At the end of the day, you’re another day older.
This lyric from Les Miserables has been on my mind this week as I spent it packing up my room and parts of our house as we prepare to move from Cambridge to Brighton. While I am grateful for another box or two packed away, I find myself asking, “What can it mean that we grow older each day?”
Yes, it does mean we age physically. But it can also mean growing up a little bit better, a little more wiser than I am today as I look forward to tomorrow. I’d like to think this is a Christian way to appreciate growing older each day. It is about maturing into the persons we were created to become.
In his humanity, Jesus models the way we can do this. He ended each day looking back on his experience of God’s presence in the people and events he had and in the sharing of God’s love he enjoyed. He did this in prayer. His was a prayer of thanksgiving for God’s blessings but also for God’s action in his life.

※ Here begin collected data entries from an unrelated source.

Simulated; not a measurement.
{"formula": "La2MgPd3Si4", "space_group": "P-4m2", "property": "plasma frequency and Fermi velocity", "method": {"name": "r²SCAN", "program": "The DFT code and BoltzTraP2 26.3.1", "known_error": "In our tests on 28 metals, its plasma frequencies missed the measured ones by 13% in the median and were mostly too high, most of all in the magnets Fe and FeSn, at 1.7 and 2.6 times the measured."}, "notes": ["BoltzTraP2 interpolated the bands from 276 irreducible k-points. The sums over the Fermi surface are at 300 K, without spin–orbit coupling. The plasma frequency is Drude's, unscreened. All electrons are taken to have one mean free path λ, which isn't calculated. Correlations that make electrons heavier are left out."], "values": {"plasma_frequency_eV": 4.43, "rms_fermi_velocity_1e5_m_per_s": 6.45, "resistivity_times_mean_free_path_1e-16_ohm_m2": 16.5, "lowest_plasma_frequency_eV": 2.74, "highest_plasma_frequency_eV": 5.07, "resistivity_times_mean_free_path_along_best_axis_1e-16_ohm_m2": 12.8, "resistivity_times_mean_free_path_along_worst_axis_1e-16_ohm_m2": 39.3}, "structure": {"cell": {"a": 4.267, "c": 10.43}, "sites": [["La", "2g", 0, 0.5, 0.2599], ["Mg", "1a", 0, 0, 0], ["Pd", "1b", 0.5, 0.5, 0], ["Pd", "2g", 0, 0.5, 0.6146], ["Si", "1c", 0.5, 0.5, 0.5], ["Si", "1d", 0, 0, 0.5], ["Si", "2g", 0, 0.5, 0.8529]], "relaxed_in": "r²SCAN", "starting_structure": "a calculated one from the Alexandria database"}, "ground_state": {"method": "r²SCAN", "program": "dft", "energy_above_hull_meV_per_atom": 37, "magnetic_order": "none"}, "notes_on_the_results": {"notes": ["The plasma frequency is 5.07 eV in the ab plane and 2.74 along c, with a root mean square of 4.43. On their own k-mesh, these sums have 0.34 states per eV and atom at the Fermi level.", "The resistivity times λ is 12.8 × 10⁻¹⁶ Ω m² in the ab plane and 39.3 along c, with a harmonic mean of 16.5."]}, "run_times": {"this_property": ["r²SCAN single point with band energies (10 atoms, 256 k-points, bands at 50 k-points): 30 s on 4 vCPUs (AMD EPYC).", "r²SCAN single point with band energies, 4 runs (10 atoms, 256 k-points): from 13 s (bands at 126 k-points) to 23 s (bands at 276 k-points) on 16 vCPUs (AMD EPYC), summing to 79 s.", "BoltzTraP2, band interpolation and Boltzmann transport, 3 runs (10 atoms, 5 bands): from 3 s (50 irreducible k-points) to 4 s (276 irreducible k-points) on 4 vCPUs (AMD EPYC), summing to 10 s.", "Together these used 24 vCPU-minutes."]}}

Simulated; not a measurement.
{"formula": "In4As3P", "space_group": "Pmm2", "property": "self-trapping of a carrier as a small polaron", "of": {"carrier": "electron"}, "method": {"name": "r²SCAN+rVV10 supercell at one k-point, searched from several distortions in PBEsol, with the carrier's self-interaction avoided by taking its energy from an orbital of the distorted, neutral cell and its forces from a run with a twentieth of it", "program": "VASP 6.6.1, with our DFT code for the permittivities", "known_error": "In 34 cases in oxides and halides, of which only three were free holes, it agreed with measurement on whether a carrier traps itself."}, "notes": ["A starting distortion around a single atom was calculated for In, and for no other element.", "Only a few of the crystal's bonds and sites were distorted, so a trap elsewhere isn't ruled out."], "caution": "The crystal's structure or ground state is in some doubt; see the notes after the results.", "values": {"trapping_energy_eV": 0.0}, "structure": {"cell": {"a": 4.264, "b": 8.531, "c": 6.032}, "sites": [["In", "1a", 0, 0, 0], ["In", "1b", 0, 0.5, 0.0151], ["In", "2h", 0.5, 0.2559, 0.4998], ["As", "1c", 0.5, 0, 0.2544], ["As", "2g", 0, 0.2536, 0.7538], ["P", "1d", 0.5, 0.5, 0.2532]], "relaxed_in": "r²SCAN+rVV10", "starting_structure": "a calculated one from the Materials Project"}, "ground_state": {"method": "r²SCAN+rVV10", "program": "our DFT code", "energy_above_hull_meV_per_atom": 2, "magnetic_order": "none"}, "notes_on_the_results": {"notes": ["The supercell has 48 atoms, and its images lie 10.4 Å apart. In that cell, at one mean-value k-point, away from Γ, VASP relaxed four starting distortions with PBEsol, in which none bound the electron, and then the likeliest of them with r²SCAN+rVV10. In r²SCAN+rVV10, at that k-point, the undistorted cell's lowest empty orbital is 44% on As, 39% on In and 17% on P, counting only what lies within spheres about the atoms, which would miss much of it if it is s-like.", "No self-trapped electron was found. From the likeliest starting structure it spread too far to count as localised in both functionals, even when the forces that it exerts on the atoms were artificially increased. So the trapping energy is given as 0. A large polaron, wider than the cell, isn't ruled out.", "The remaining notes are on the crystal's structure and ground state.", "In r²SCAN+rVV10, a gap as narrow as this crystal's is often half the real one, or less."]}, "run_times": {"this_property": ["Our DFT code, r²SCAN single point, 2 runs (8 atoms): 10 s (54 k-points) and 20 s (180 k-points) on 4 vCPUs (AMD EPYC).", "Our DFT code, r²SCAN single point with band energies (8 atoms, 108 k-points, bands at 135 k-points): 10 s on 16 vCPUs (AMD EPYC).", "Our DFT code, r²SCAN single point with band energies, 2 runs (8 atoms, 108 k-points): 11 s (bands at 5 k-points) and 14 s (bands at 17 k-points) on 4 vCPUs (AMD EPYC).", "Our DFT code, r²SCAN DFPT permittivity and Born charges with their ground state (8 atoms, 54 k-points): 87 s on 16 vCPUs (AMD EPYC).", "Our DFT code, r²SCAN DFPT Γ-point phonons with their ground state (8 atoms, 54 k-points): 7.7 min on 16 vCPUs (AMD EPYC)."]}}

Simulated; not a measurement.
{"formula": "ScRhO3", "space_group": "Cmcm", "property": "effective masses", "method": {"name": "r²SCAN without spin–orbit coupling or phonons, as the bare bands' conductivity masses, averaged over each edge's carriers at 300 K", "program": "The DFT code and BoltzTraP2 26.3.1"}, "notes": ["A carrier's mass is the harmonic mean over directions.", "The distance to the next band is the least at one k-point, among the states within 0.1 eV of the edge.", "Coordinates of k are in the reciprocal axes of the conventional cell.", "The remaining notes are on the crystal's structure and ground state.", "In our tests on compounds of Rh, Ir, Pd, Pt or Au with oxygen or a halogen, the gap in r²SCAN was typically 30 to 50% narrower than HSE06's, which may itself be too wide."], "caution": "Some of these results are doubtful; see the notes after them.", "structure": {"cell": {"a": 3.039, "b": 9.497, "c": 6.979}, "sites": [["Sc", "4c", 0, 0.2472, 0.25], ["Rh", "4a", 0, 0, 0], ["O", "4c", 0, 0.8968, 0.25], ["O", "8f", 0, 0.3586, 0.5549]], "relaxed_in": "r²SCAN", "starting_structure": "a calculated one from the Alexandria database"}, "values": {"electron_mass_mₑ": 1.1, "electron_masses_by_direction_mₑ": {"along a": 0.77, "along b": 1.1, "along c": 2.4}, "electron_density_of_states_mass_mₑ": 1.2, "effective_density_of_conduction_states_at_300_K_per_cm3": 3.2e+19, "conduction_bottom_at": "Γ", "distance_to_the_next_conduction_band_eV": 0.48, "hole_mass_mₑ": 3.5, "hole_masses_by_direction_mₑ": {"along c": 1.9, "along a": 5.0, "along b": 8.6}, "hole_density_of_states_mass_mₑ": 5.6, "effective_density_of_valence_states_at_300_K_per_cm3": 3.3e+20, "valence_top_at": "near k = (0.42, 1, 0)", "distance_to_the_next_valence_band_eV": 0.19}, "ground_state": {"method": "r²SCAN", "program": "dft", "energy_above_hull_meV_per_atom": 42, "magnetic_order": "none"}, "notes_on_the_results": {"notes": ["HSE06 puts the valence top at zone-boundary point k = (0, 1, 0), so the holes' masses may differ from these.", "The gap of these bands, 1.67 eV, is well under HSE06's with spin–orbit coupling, 3.28, but HSE06 can overstate the gaps of such compounds, so either may be the nearer.", "The remaining notes are on the crystal's structure and ground state.", "Another structure of this formula, one from the Materials Project in space group P2_1/c, lies 40 meV per atom below the crystal."], "on_the_method": {"known_error": "We have no test on bands as narrow as its holes', whose masses depend strongly on the functional, and whose real carriers often hop as small polarons."}}, "run_times": {"this_property": ["r²SCAN single point with band energies, 3 runs (10 atoms, 96 k-points): from 8 s (bands at 1 k-point) to 19 s (bands at 114 k-points) on 4 vCPUs (Intel Xeon), summing to 44 s.", "r²SCAN single point with band energies, 3 runs (10 atoms, 96 k-points): from 4 s to 17 s (both of those: bands at 320 k-points) on 16 vCPUs, summing to 26 s.", "BoltzTraP2, band interpolation and Boltzmann transport (10 atoms, 6 bands, 497 irreducible k-points): 9 s on 4 vCPUs (AMD EPYC).", "Together these used 10 vCPU-minutes."]}}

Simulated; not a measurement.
{"formula": "MgTiIrAl", "space_group": "F-43m", "property": "Pockels effect", "method": {"name": "r²SCAN perturbation theory for χ⁽²⁾, the Raman tensors, the Born charges and the vibrations at Γ, in a clamped cell at 0 K and at low optical frequency", "program": "The DFT code, with our own scripts for combining those by Veithen, Gonze and Ghosez's formula", "known_error": "In our tests on three crystals whose gaps in r²SCAN are under 1.5 eV, CdSe's r was 0.9 times the measured one, GaAs's 1.4 times, and CuCl's had the wrong sign."}, "notes": ["r is in Voigt's notation, with x, y and z along a, b and c. Symmetry gives the entries that aren't listed, and all change sign in the inverted crystal.", "Each largest value is over all polarisations of the light and directions of the field. The field's sense, which isn't given, is the one that makes r positive, and its parts' signs follow that.", "A field E changes the refractive index n by −n³rE/2.", "A direction in square brackets is a lattice vector's.", "The values leave out spin–orbit coupling.", "The remaining notes are on the crystal's structure and ground state.", "In an intermetallic compound, boride, carbide or silicide of a transition metal, the gap in r²SCAN can be too wide as well as too narrow."], "values": {"largest_r_pm_per_V": 0.58, "largest_n3r_pm_per_V": 48.1, "largest_n3r_over_the_permittivity_along_the_field_pm_per_V": 1.32, "of_the_largest_r": {"light_polarised": "along [111]", "field": "along [111]", "electrons_part_pm_per_V": 0.61, "ions_part_pm_per_V": -0.03, "clamped_permittivity_along_the_field": 36.4, "vibrations_that_give_most": [{"frequency_cm-1": 280, "part_pm_per_V": -0.05, "kinetic_energy": "48% on Ti and 48% on Al"}, {"frequency_cm-1": 174, "part_pm_per_V": 0.01, "kinetic_energy": "33% on Ir, 28% on Mg, 26% on Ti and 13% on Al"}]}, "r_pm_per_V": {"r41": -0.5}, "electrons_parts_pm_per_V": {"r41": -0.53}, "ions_parts_pm_per_V": {"r41": 0.03}, "refractive_index": 4.354}, "structure": {"cell": {"a": 6.215}, "sites": [["Mg", "4a", 0, 0, 0], ["Ti", "4c", 0.25, 0.25, 0.25], ["Ir", "4b", 0.5, 0.5, 0.5], ["Al", "4d", 0.75, 0.75, 0.75]], "relaxed_in": "r²SCAN", "starting_structure": "a calculated one from the Open Quantum Materials Database"}, "ground_state": {"method": "r²SCAN", "program": "dft", "energy_above_hull_meV_per_atom": 7, "magnetic_order": "none"}, "notes_on_the_results": {"notes": ["The electrons' response keeps r²SCAN's own gap, which is about 1.1 eV on its k-mesh, though a mesh can miss the band edges. The cell is clamped, as above its acoustic resonances, so the part that a piezoelectric strain adds is left out.", "The product n³r is largest for about the same light and field as r.", "The ratio of n³r to the clamped permittivity along the field is largest for about the same light and field as r."]}, "run_times": {"this_property": ["r²SCAN DFPT Raman tensors and χ⁽²⁾ with their ground state (4 atoms, 6×6×6 k-mesh, further k-points of its own for the field's response): 16 s on 16 vCPUs (AMD EPYC).", "r²SCAN DFPT Γ-point phonons, permittivity and Born charges with their ground state (4 atoms, 7×7×7 k-mesh, further k-points of its own for the field's response): 17 s on 4 vCPUs (Intel Xeon).", "Together these used 5.4 vCPU-minutes."]}}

Jesus’ example of thanksgiving offers us three ways to mature in wisdom in God. First, we can recognize that we are in fact rich: we do already have much in life. The poor teach us this in their generous sharing of smiles and nods even as we avoid their outstretched hands. Second, we can celebrate that this wealth will always be ours: God cannot not give abundantly because we are his. We only need to pause and marvel that we are alive, even with our faults and sins, to acknowledge this. Third, we can share our wealth with others because we will always have more than enough. Our ability to make time for others is proof of this.
Perhaps, to be wise is to have the humility to know that our who, what and why questions about the meaning of our lives find their answer in God daily.
Might this then not be a better way to understand what it means to grow older at the end of each day?